Utilities Expert Witness Testimony Allowed

Plaintiff sued defendant after he was injured when he struck a buried power line with his shovel. Plaintiff hired a Utilities Expert Witness to provide testimony.  Defendant filed a motion to exclude this expert witness testimony, which was denied by the court.

Facts:  This case (Foster v. USIC Locating Services, LLC – United States District Court – District of Kansas – August 7th, 2018) involves a personal injury claim.  The plaintiff was injured when he struck a buried electric power line with a shovel.  The plaintiff maintains that the power line should have been marked by the defendant’s employees, but it was not.  The defendant has hired Utilities Expert Witness Christopher Koch.  The plaintiff has filed a motion to exclude the expert witness testimony of Mr. Koch.

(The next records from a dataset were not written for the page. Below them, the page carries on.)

Relaxed structures: WTiO4

In WTiO4, every Ti atom was replaced by V, Mo or Hf. Each began in the structure of WTiO4, and the atoms and the lattice relaxed within its symmetry.

WMoO4 (Pnc2), held on the lattice of WTiO4, relaxed in PBEsol (VASP):
{"group": "Pnc2", "cell": {"a": 4.946, "b": 4.622, "c": 5.627}, "sites": [["Mo", "2b", 0.5, 0, 0.8946], ["O", "4c", 0.1574, 0.2466, 0.3543], ["O", "4c", 0.3348, 0.7499, 0.1472], ["W", "2a", 0, 0, 0.1023]]}

72
Lattice="0 -8.2951 8.1716 0 8.2951 8.1716 -13.6472 0 0" pbc="T T T"
Ba -6.82 0.009 0.026
Ba -0.006 0.009 0.028
Ba -10.236 -1.302 2.767
Ba -3.414 1.331 2.776
S -5.419 -1.334 2.923
S -1.403 -1.337 2.921
S -12.213 1.372 2.929
S -8.263 1.367 2.93
S -10.236 4.033 4.028
S -3.412 -3.945 4.082
Ga -13.64 0.018 4.082
Ga -6.832 0.018 4.083
Pr -3.41 -1.359 5.447
S -12.126 -1.004 5.365
S -8.345 -1.008 5.364
S -5.327 1.059 5.356
S -1.499 1.056 5.356
Pr -10.24 1.415 5.398
Ba -3.41 -5.467 6.85
Ba -10.239 -2.829 6.846
Ba -3.412 2.848 6.859
Ba -10.239 5.451 6.883
S -5.427 -2.804 6.99
S -1.399 -2.806 6.99
S -12.196 2.782 7.023
S -8.276 2.778 7.025
S -5.442 5.509 7.005
S -1.386 5.508 7.008
S -12.193 -5.464 7.084
S -8.278 -5.468 7.082
S -10.237 -8.123 8.114
Ga -13.629 -4.1 8.191
Ga -6.844 -4.102 8.188
S -3.415 -0.202 8.163
Ba -6.814 -0.001 8.158
Ba -0.012 0 8.16
Ga -13.634 4.14 8.163
Ga -6.838 4.14 8.161
S -3.414 8.105 8.16
S -10.237 0.095 8.301
S -5.345 -5.169 9.449
S -1.479 -5.171 9.449
S -5.341 3.098 9.448
S -1.482 3.093 9.446
Pr -10.234 -5.515 9.515
S -12.119 -3.004 9.493
S -8.353 -3.005 9.49
Pr -3.414 -2.768 9.52
Pr -10.234 2.766 9.526
S -12.144 5.179 9.46
S -8.329 5.178 9.458
Pr -3.415 5.541 9.543
Pr -10.233 -1.298 10.863
Ba -3.416 1.308 10.946
S -12.143 1.212 11.045
S -8.331 1.205 11.044
S -5.373 -1.342 11.099
S -1.45 -1.343 11.097
Ga -13.642 -0.034 12.218
Ga -6.83 -0.034 12.221
Ba -0.01 4.148 12.249
Ba -6.819 -4.129 12.26
Ba -0.006 -4.128 12.257
S -3.412 -3.946 12.257
S -10.235 3.909 12.254
Ba -6.816 4.151 12.251
S -12.043 -1.159 13.308
S -8.429 -1.162 13.309
S -5.395 1.045 13.539
S -1.432 1.042 13.538
Pr -3.411 -1.392 13.611
Pr -10.24 1.366 13.6

Ga in place of one S atom (Ba16Ga9Pr8S39, charge +1), relaxed in r2SCAN:
72
Lattice="0 -8.2951 8.1716 0 8.2951 8.1716 -13.6472 0 0" pbc="T T T"
Ga -7.925 1.667 2.438
Ba -10.262 -1.277 2.727
Ba -3.499 1.302 2.803
S -1.382 -1.309 2.86
S -12.178 1.401 2.984
S -5.328 -1.401 3.086
S -9.338 3.204 3.745
Ga -0.009 0.043 4.045
Ga -6.774 0.228 4.026
Ba -13.636 -4.097 4.069
Ba -6.82 -4.106 4.105
S -3.317 -3.975 4.138
S -12.209 -1.071 5.348
S -8.367 -0.897 5.261
S -1.524 1.061 5.326
Pr -3.411 -1.389 5.469
S -5.245 0.931 5.544
Pr -10.349 1.26 5.623
S -12.267 2.974 6.747
Ba -10.246 -2.794 6.821
S -12.298 -5.463 6.903
S -8.297 -5.463 6.903
Ba -3.407 -5.498 6.887
Ba -3.399 2.849 6.9
Ba -10.19 5.45 6.853
S -1.444 5.52 7.017
S -1.408 -2.772 7.11
S -5.358 5.463 7.069
S -5.291 -2.946 7.201
S -8.298 2.783 7.163
Ga -13.636 4.176 8.118
Ga -6.917 -4.191 8.19
Ga -0.009 -4.176 8.206
S -3.359 -0.163 8.201
Ba -6.813 -0.038 8.176
Ba -0.053 0.073 8.16
S -10.37 0.232 8.241
Ga -6.824 4.133 8.227
S -3.475 8.116 8.182
Ba -0.038 8.263 8.16
Pr -10.356 -5.619 9.256
S -8.313 -2.895 9.3
S -1.432 3.077 9.41
S -12.106 5.166 9.403
S -1.558 -5.224 9.452
S -12.135 -3.212 9.537
Pr -3.312 -2.655 9.524
S -5.313 3.125 9.515
S -8.283 5.3 9.451
Pr -10.182 2.83 9.591
Pr -3.435 5.551 9.597
S -5.876 -5.524 9.679
Ba -10.244 -1.292 10.876
Ba -3.366 1.361 10.972
S -5.334 -1.254 11.067
S -1.401 -1.313 11.098
S -8.259 1.366 11.111
S -12.212 1.378 11.151
Ba -0.192 -4.153 12.242
S -3.407 -3.93 12.226
Ga -6.808 0.034 12.212
S -10.228 4.002 12.234
Ga -13.613 -0.007 12.265
Ba -6.562 -3.841 12.434
S -12.129 -1.193 13.433
S -8.308 -1.126 13.418
S -5.338 1.062 13.533
Pr -3.385 -1.342 13.645
S -1.481 0.991 13.575
Pr -10.278 1.384 13.556
Ba -6.851 -0.109 16.176
S -10.342 0.114 16.215

Ga in place of one S atom (Ba16Ga9Pr8S39, charge +3), relaxed in r2SCAN:
72
Lattice="0 -8.2951 8.1716 0 8.2951 8.1716 -13.6472 0 0" pbc="T T T"
Ga -7.558 1.513 2.648
Ba -10.291 -1.29 2.811
Ba -3.483 1.269 2.767
S -1.401 -1.313 2.882
S -12.203 1.444 2.984
S -5.248 -1.598 3.118
S -9.102 2.793 3.598
Ga -0.025 0.064 4.04
Ba -0.007 -4.103 4.075
S -3.266 -4.008 4.134
Ga -6.727 -0.238 4.059
Ba -0.275 4.127 4.074
S -8.399 -0.946 5.341
S -5.388 1.031 5.337
S -1.549 1.073 5.312
Pr -3.372 -1.409 5.446
S -12.24 -1.042 5.37
Pr -10.426 1.254 5.689
S -12.246 3.072 6.704
Ba -10.299 -2.772 6.846
Ba -3.461 2.823 6.833
Ba -3.427 -5.493 6.875
S -8.343 -5.4 6.941
S -12.312 -5.502 6.959
S -1.472 5.518 6.996
Ba -10.195 5.565 6.977
S -1.402 -2.746 7.109
S -8.37 2.88 7.103
S -5.352 5.427 7.058
S -5.321 -2.951 7.264
S -3.429 -0.143 8.122
Ga -13.639 4.206 8.1
Ga -0.045 -4.179 8.212
Ga -6.988 -4.123 8.215
Ba -6.818 0.031 8.181
Ba -0.095 0.131 8.158
Ga -6.851 4.137 8.239
S -3.483 8.082 8.182
Ba -0.105 8.273 8.192
S -10.053 -8.067 8.253
S -10.399 0.247 8.257
Pr -10.432 -5.524 9.249
S -1.438 3.06 9.349
S -1.603 -5.209 9.443
S -8.409 -2.948 9.422
S -12.147 5.212 9.427
Pr -3.281 -2.601 9.516
S -5.338 3.061 9.467
S -8.264 5.301 9.52
Pr -3.359 5.47 9.538
S -5.959 -5.624 9.628
S -12.169 -3.22 9.563
Pr -10.206 2.866 9.6
Ba -10.331 -1.204 10.895
S -5.346 -1.219 11.026
Ba -3.359 1.373 10.958
S -1.357 -1.278 11.088
S -8.296 1.365 11.102
S -12.225 1.424 11.172
S -3.462 -3.911 12.169
Ga -6.827 0.035 12.19
Ga -13.613 0.041 12.31
S -10.241 4.013 12.259
Ba -6.815 4.061 12.292
Ba -6.577 -3.745 12.418
S -8.331 -1.133 13.394
S -5.364 1.076 13.514
Pr -3.39 -1.333 13.621
S -12.099 -1.042 13.557
S -1.513 0.995 13.596
Pr -10.263 1.446 13.559
Ba -6.765 -0.208 16.102

Ga in place of one S atom (Ba16Ga9Pr8S39, charge +5), loosely relaxed in r2SCAN:
72
Lattice="0 -8.2951 8.1716 0 8.2951 8.1716 -13.6472 0 0" pbc="T T T"
Ba -0.24 0.049 0.102
Ba -6.662 0.126 0.361
S -12.246 1.245 2.816
S -8.417 1.2 2.84
Ba -3.428 1.317 2.843
Ba -10.357 -1.359 2.902
S -5.386 -1.276 2.987
S -1.464 -1.349 3.001
Ba -6.926 3.773 3.994
Ba -0.115 -4.105 4.124
S -3.519 -3.973 4.134
Ba -6.872 -3.85 4.065
Ga -6.901 -0.006 4.105
Ga -0.03 0.009 4.122
S -10.293 3.964 4.139
Ba -0.081 4.033 4.08
S -8.386 -1.072 5.373
S -12.205 -1.011 5.441
S -1.538 1.043 5.404
S -5.445 1.109 5.373
Pr -3.474 -1.405 5.526
Pr -10.33 1.322 5.501
Ba -10.341 5.389 6.766
Ba -3.481 -5.46 6.894
Ba -10.299 -2.8 6.934
Ba -3.445 2.793 6.881
S -5.451 5.44 6.938
S -5.528 -2.884 7.018
S -12.289 2.783 7.018
S -1.459 -2.833 7.059
S -8.349 2.824 7.052
S -1.411 5.441 7.062
S -12.147 -5.6 7.243
S -8.452 -5.685 7.264
Ba -6.923 -0.033 8.048
Ga -6.934 -4.211 8.215
Ga -0.026 -4.175 8.216
Ba -0.061 -0.017 8.219
S -10.265 0.223 8.212
Ga -0.019 4.102 8.227
Ga -7.011 4.163 8.235
S -3.449 8.074 8.162
S -3.58 -0.259 8.293
S -8.399 5.506 9.3
Pr -10.408 2.832 9.423
S -5.37 3.279 9.432
S -12.183 5.302 9.362
S -5.38 -5.244 9.466
S -1.552 -5.219 9.461
S -8.36 -3.066 9.51
S -12.233 -3.049 9.512
S -1.547 3.109 9.503
Pr -3.407 -2.826 9.575
Pr -3.375 5.544 9.647
Pr -10.324 -5.307 9.714
Ba -10.322 -1.254 10.945
Ba -3.47 1.347 10.972
S -12.253 1.428 11.072
S -8.34 1.705 11.095
S -1.367 -1.318 11.196
S -5.618 -1.464 11.38
Ga -6.974 0.352 12.014
S -10.346 4.101 12.225
S -3.458 -3.887 12.262
Ga -13.598 0.09 12.318
S -1.488 1.15 13.543
Pr -10.34 1.71 13.451
Pr -3.011 -1.384 13.64
S -8.363 -0.899 13.555
Ga -6.198 -1.428 13.651
S -12.021 -0.74 13.704
S -5.432 0.805 13.687

Ga in place of one S atom (Ba16Ga9Pr8S39, charge -1), relaxed in r2SCAN:
72
Lattice="0 -8.2951 8.1716 0 8.2951 8.1716 -13.6472 0 0" pbc="T T T"
Ba -10.278 -1.291 2.75
Ba -3.497 1.31 2.811
S -1.442 -1.325 2.905
S -12.324 1.382 2.899
Ga -8.432 1.6 2.879
S -5.429 -1.26 2.99
S -9.66 3.554 3.948
Ba -13.631 -4.108 4.055
Ba -6.861 -4.016 4.108
S -3.377 -3.947 4.095
Ga -0.037 0.035 4.058
Ba -0.141 4.094 4.088
Ga -6.894 0.287 4.192
S -12.218 -1.102 5.323
S -8.296 -1.139 5.368
S -1.526 1.062 5.369
Pr -3.421 -1.375 5.475
Pr -10.249 1.222 5.472
S -5.224 0.948 5.571
Ba -3.391 -5.453 6.848
Ba -10.159 5.379 6.799
S -12.297 -5.49 6.909
S -8.229 -5.459 6.919
Ba -10.275 -2.842 6.866
S -12.227 2.86 6.876
Ba -3.401 2.862 6.925
S -5.354 -2.819 7.001
S -5.422 5.475 7.013
S -1.442 5.509 7.022
S -1.403 -2.798 7.068
S -8.277 2.701 7.181
S -10.263 -8.164 8.064
Ga -13.635 4.147 8.115
Ba -6.846 -8.245 8.166
Ga -6.835 -4.154 8.153
Ga -0.002 -4.189 8.198
S -3.343 -0.192 8.222
Ba -6.836 -0.09 8.176
Ba -0.011 0.029 8.165
S -10.323 0.166 8.221
Ga -6.833 4.122 8.194
S -3.449 8.118 8.177
Ba -0.011 8.263 8.179
S -8.262 -2.944 9.333
Pr -10.326 -5.59 9.36
S -1.534 -5.237 9.44
S -5.268 -5.123 9.415
S -1.447 3.085 9.436
S -12.121 5.186 9.38
S -8.327 5.25 9.42
S -12.179 -3.155 9.528
Pr -3.381 -2.758 9.493
Pr -10.219 2.766 9.539
S -5.312 3.16 9.517
Pr -3.494 5.586 9.59
Ba -10.211 -1.343 10.902
Ba -3.38 1.337 10.963
S -1.438 -1.369 11.129
S -5.34 -1.272 11.081
S -12.222 1.319 11.138
S -8.251 1.362 11.116
Ba -6.623 -3.997 12.2
Ga -6.805 0.032 12.238
S -10.262 3.948 12.228
S -3.389 -3.957 12.268
Ga -13.631 -0.06 12.262
S -12.127 -1.194 13.465
S -8.3 -1.077 13.473
Pr -3.405 -1.37 13.644
S -5.313 1.039 13.551
S -1.48 0.986 13.559
Pr -10.244 1.367 13.578

Ga in place of one S atom (Ba16Ga9Pr8S39, charge -3), relaxed in r2SCAN:
72
Lattice="0 -8.2951 8.1716 0 8.2951 8.1716 -13.6472 0 0" pbc="T T T"
Ba -10.235 -1.446 2.679
Ba -3.412 1.387 2.802
S -5.336 -1.295 2.931
S -1.493 -1.302 2.93
S -12.271 1.312 2.852
S -8.206 1.319 2.863
S -3.42 -3.924 4.036
Ga -6.818 -0.005 4.076
Ga -0.009 -0.009 4.074
S -10.247 3.918 4.092
Pr -10.24 1.224 5.22
S -12.184 -1.153 5.28
S -8.285 -1.171 5.268
Pr -3.411 -1.376 5.382
S -5.347 1.074 5.377
S -1.48 1.076 5.372
Ba -3.411 2.954 6.822
Ba -3.411 -5.41 6.876
Ba -10.238 -2.85 6.866
S -1.421 -2.833 6.943
Ba -10.238 5.21 6.863
S -5.397 -2.825 6.968
S -5.186 5.78 7.047
S -1.645 5.771 7.049
S -8.259 -5.526 7.136
S -12.212 -5.534 7.157
S -11.808 2.029 7.446
S -8.66 2.036 7.432
Ga -13.491 4.03 7.601
Ga -6.975 4.027 7.61
S -3.414 -0.212 8.127
Ga -10.233 0.294 8.11
S -3.412 -8.215 8.246
S -10.231 -8.128 8.164
Ga -13.641 -4.113 8.179
Ga -6.835 -4.119 8.18
Ba -6.647 -0.075 8.215
Ba -0.184 -0.08 8.213
Ba -13.633 8.21 8.205
Ba -6.834 8.225 8.203
S -5.387 3.144 9.256
S -1.436 3.139 9.256
Pr -3.418 5.603 9.342
S -12.151 -3.021 9.445
S -12.193 5.148 9.351
S -8.28 5.14 9.354
Pr -10.237 -5.541 9.545
S -5.311 -5.066 9.506
S -1.523 -5.046 9.51
S -8.323 -3.032 9.452
Pr -3.423 -2.731 9.575
Pr -10.235 2.905 9.731
Ba -3.413 1.47 10.854
Ba -10.234 -1.317 11.048
S -5.408 -1.225 11.071
S -1.417 -1.234 11.066
S -12.16 1.341 11.273
S -8.317 1.34 11.275
Ba -6.782 4.172 12.088
Ba -0.048 4.171 12.077
S -3.418 -3.87 12.249
Ba -6.756 -3.997 12.326
Ba -0.062 -3.998 12.317
Ga -13.633 0.017 12.33
Ga -6.845 0.019 12.335
S -10.25 3.968 12.403
S -5.367 1.199 13.506
S -1.462 1.193 13.509
S -12.18 -1.136 13.592
S -8.293 -1.141 13.593
Pr -3.412 -1.181 13.658
Pr -10.245 1.363 13.671

Ga in place of one S atom (Ba16Ga9Pr8S39, charge +2, atomic moments summing to 0.5 μB), relaxed in r2SCAN:
72
Lattice="0 -8.2951 8.1716 0 8.2951 8.1716 -13.6472 0 0" pbc="T T T"
Ga -7.778 1.631 2.521
Ba -10.282 -1.296 2.763
Ba -3.48 1.292 2.78
S -1.384 -1.31 2.86
S -12.179 1.414 2.996
S -5.3 -1.478 3.078
S -9.213 3.036 3.685
Ga -6.758 0.009 4.011
Ga -0.014 0.045 4.046
Ba -6.81 -4.168 4.109
Ba -13.644 -4.102 4.073
S -3.299 -3.981 4.129
S -8.385 -0.908 5.283
S -1.537 1.061 5.318
S -12.222 -1.068 5.36
S -5.308 0.979 5.435
Pr -3.403 -1.392 5.456
Pr -10.393 1.255 5.656
S -12.264 3.022 6.713
Ba -10.259 -2.789 6.836
S -12.297 -5.478 6.93
Ba -3.404 -5.492 6.877
Ba -3.426 2.843 6.865
Ba -10.192 5.497 6.907
S -8.316 -5.464 6.952
S -1.458 5.524 7.019
S -1.402 -2.753 7.108
S -5.353 5.455 7.067
S -5.302 -2.953 7.209
S -8.331 2.818 7.153
S -10.271 -8.154 8.11
Ga -13.637 4.184 8.108
Ga -6.941 -4.157 8.198
Ga -0.018 -4.169 8.206
S -3.403 -0.15 8.158
Ba -6.807 -0.004 8.176
Ba -0.078 0.107 8.154
S -10.393 0.24 8.247
Ga -6.833 4.139 8.231
S -3.479 8.108 8.18
Ba -0.05 8.263 8.166
Pr -10.373 -5.614 9.252
S -8.332 -2.886 9.34
S -1.572 -5.209 9.445
S -1.435 3.063 9.38
S -12.12 5.168 9.416
Pr -3.298 -2.629 9.515
S -5.319 3.102 9.491
S -8.27 5.31 9.479
S -12.121 -3.247 9.552
Pr -10.184 2.843 9.602
Pr -3.39 5.515 9.561
S -5.907 -5.538 9.682
Ba -10.277 -1.25 10.877
Ba -3.363 1.371 10.964
S -1.373 -1.286 11.066
S -5.324 -1.226 11.055
S -8.268 1.365 11.107
S -12.21 1.404 11.166
Ba -0.226 -4.148 12.24
S -3.416 -3.91 12.203
Ga -6.811 0.038 12.208
Ga -13.609 0.012 12.275
S -10.217 4.005 12.253
Ba -6.547 -3.775 12.425
S -8.316 -1.127 13.41
S -12.12 -1.142 13.472
S -5.349 1.077 13.53
Pr -3.385 -1.329 13.637
S -1.489 0.993 13.576
Pr -10.272 1.403 13.557
Ba -6.814 -0.152 16.154

Ga in place of one S atom (Ba16Ga9Pr8S39, charge +4, atomic moments summing to 0.6 μB), loosely relaxed in r2SCAN:
72
Lattice="0 -8.2951 8.1716 0 8.2951 8.1716 -13.6472 0 0" pbc="T T T"
Ba -0.11 -0.051 0.113
Ba -6.653 0.038 0.14
S -8.45 1.091 2.707
S -12.314 1.201 2.724
Ba -3.421 1.306 2.815
Ba -10.379 -1.375 2.933
S -5.436 -1.31 2.932
S -1.49 -1.372 3.104
Ba -7.14 3.669 3.861
Ga -6.925 -0.03 4.046
Ba -0.127 -4.135 4.113
Ba -6.909 -3.92 4.108
Ga -0.049 0.052 4.142
S -10.366 3.906 4.136
Ba -13.596 4.071 4.079
S -3.575 -4.002 4.17
S -5.434 1.117 5.27
S -1.514 1.229 5.348
S -8.381 -1.065 5.378
Pr -3.436 -1.398 5.512
S -12.194 -0.907 5.489
Pr -10.294 1.323 5.587
S -1.245 5.303 6.833
Ba -10.279 5.397 6.771
Ba -3.474 -5.449 6.921
S -1.394 -2.853 6.94
Ba -10.331 -2.793 6.942
S -8.252 2.925 6.942
Ba -3.521 2.874 6.894
S -5.524 -2.83 7.078
S -12.204 2.744 7.141
S -8.423 -5.699 7.163
S -12.206 -5.606 7.329
S -5.296 5.607 7.358
Ba -6.869 0.139 8.017
Ga -6.951 -4.23 8.192
S -3.421 -0.184 8.161
F 7.105 0.089 7
F 1.342 12.94 7.006
H 7.112 7.535 7.897
Zr -0.224 13.066 8.101
F 0.102 2.002 8.367
F 8.34 11.044 8.36
O 1.154 5.477 8.828
O 7.254 7.57 8.849
H 0.586 6.255 8.883
H 4.895 1.728 9.108
H 2.043 5.74 9.149
H 3.557 11.35 9.109
H 6.365 7.378 9.244
O 2.571 3.162 9.832
Mn 0.47 3.581 9.771
O 7.059 4.022 9.791
O 1.377 9.034 9.78
Mn 7.975 9.521 9.805
H 2.021 9.768 9.812
O 5.878 9.947 9.839
F 7.45 0.078 9.861
H 6.088 1.077 9.879
O 5.384 1.754 9.939
H 6.416 3.29 9.857
H 3.103 3.999 9.92
H 5.349 9.108 9.933
O 3.057 11.297 9.931
H 2.352 11.974 9.88
F 0.991 12.961 9.861
F 3.671 5.464 9.999
F 4.821 7.635 9.99
H 6.711 4.754 10.345
H 1.732 8.33 10.369
H 2.808 2.635 10.619
H 5.634 10.481 10.62
F 0.25 1.939 11.2
F 8.203 11.121 11.22
H 4.327 1.518 11.31
F 6.212 6.022 11.311
F 2.24 7.073 11.302
H 4.112 11.556 11.319
F 0.296 1.953 16.017
H 3.073 2.204 16.039
F 6.194 6.043 15.965
F 2.242 7.005 15.957
H 5.368 10.867 16.042
F 8.139 11.133 16.037
H 5.005 1.788 16.569
H 3.445 11.306 16.562
H 6.704 4.752 16.938
H 1.739 8.314 16.963
H 3.163 4.02 17.316
F 3.671 5.407 17.266
F 4.725 7.644 17.257
H 5.27 9.028 17.311
F 7.461 0.15 17.372
O 5.393 1.968 17.443
O 2.63 3.159 17.408
Mn 0.444 3.552 17.423
O 5.803 9.885 17.412
O 3.046 11.126 17.431
F 0.986 12.96 17.37
H 6.396 3.308 17.501
O 7.064 4.045 17.513
O 1.382 9.044 17.505
Mn 7.993 9.497 17.457
H 2.051 9.779 17.476
H 2.42 11.858 17.548
H 6.015 1.233 17.568
H 2.043 5.731 18.032
H 3.083 2.634 18.081
H 6.402 7.343 18.137
H 5.357 10.392 18.104
O 1.166 5.505 18.422
H 7.867 6.855 18.372
O 7.286 7.624 18.446
F 0.233 2.033 18.875
F 8.211 11.071 18.869
Zr 8.668 0.009 19.123
H 1.309 5.521 19.374
F 7.127 0.201 20.236
F 1.32 12.926 20.237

Discussion: Koch’s expert report is about the locating and marking of underground facilities.  In his report, he opined why the defendant’s locator could locate the existence of underground electrical utilities south of a certain pole, but not north of that pole.  He argues that poor grounding or soil conditions could have prevented a locator from detecting the power line.  Koch concluded that even if the locator performed his job adequately and the equipment used was functioning the proper way, it is still possible that the power line could not have been located.

The plaintiff argues that Koch does not have the required experience to testify about these matters.  In addition, they state that Koch’s opinion is not reliable because it is based on speculation.  In addition, the plaintiff opines that Koch is not an electrical engineer and he doesn’t have facts to support his opinion about signal splitting and a 360 degree swap.

First, the plaintiff alleges that that Koch is not qualified to render an opinion on locating because because he does not have education or experience as an electrical engineer or an electrical utility engineer.  The plaintiff argues that Koch’s experience qualifies him to testify on appropriate locating procedures.  The court states that Koch has more than twenty years of experience in the field of locating, has helped produce training DVDs and has published a number of articles about locating and the science behind it.  Thus, the court opines that Koch is qualified to testify on the theory of locating and specifically as it relates to signal splitting.

The plaintiff also argues that Koch’s opinions are not reliable because they are speculative and not based on any evidence.  The court disagrees, stating that Koch made several assertions that are meant to explain his opinions.  In addition, the court rules that Koch does not have to prove that his opinions were in fact the cause of the incident.  Last, the court opines that any arguments like this go to the weight of the evidence, not the admissibility.

Conclusion:  The motion to exclude the expert witness testimony of Christopher Koch is denied.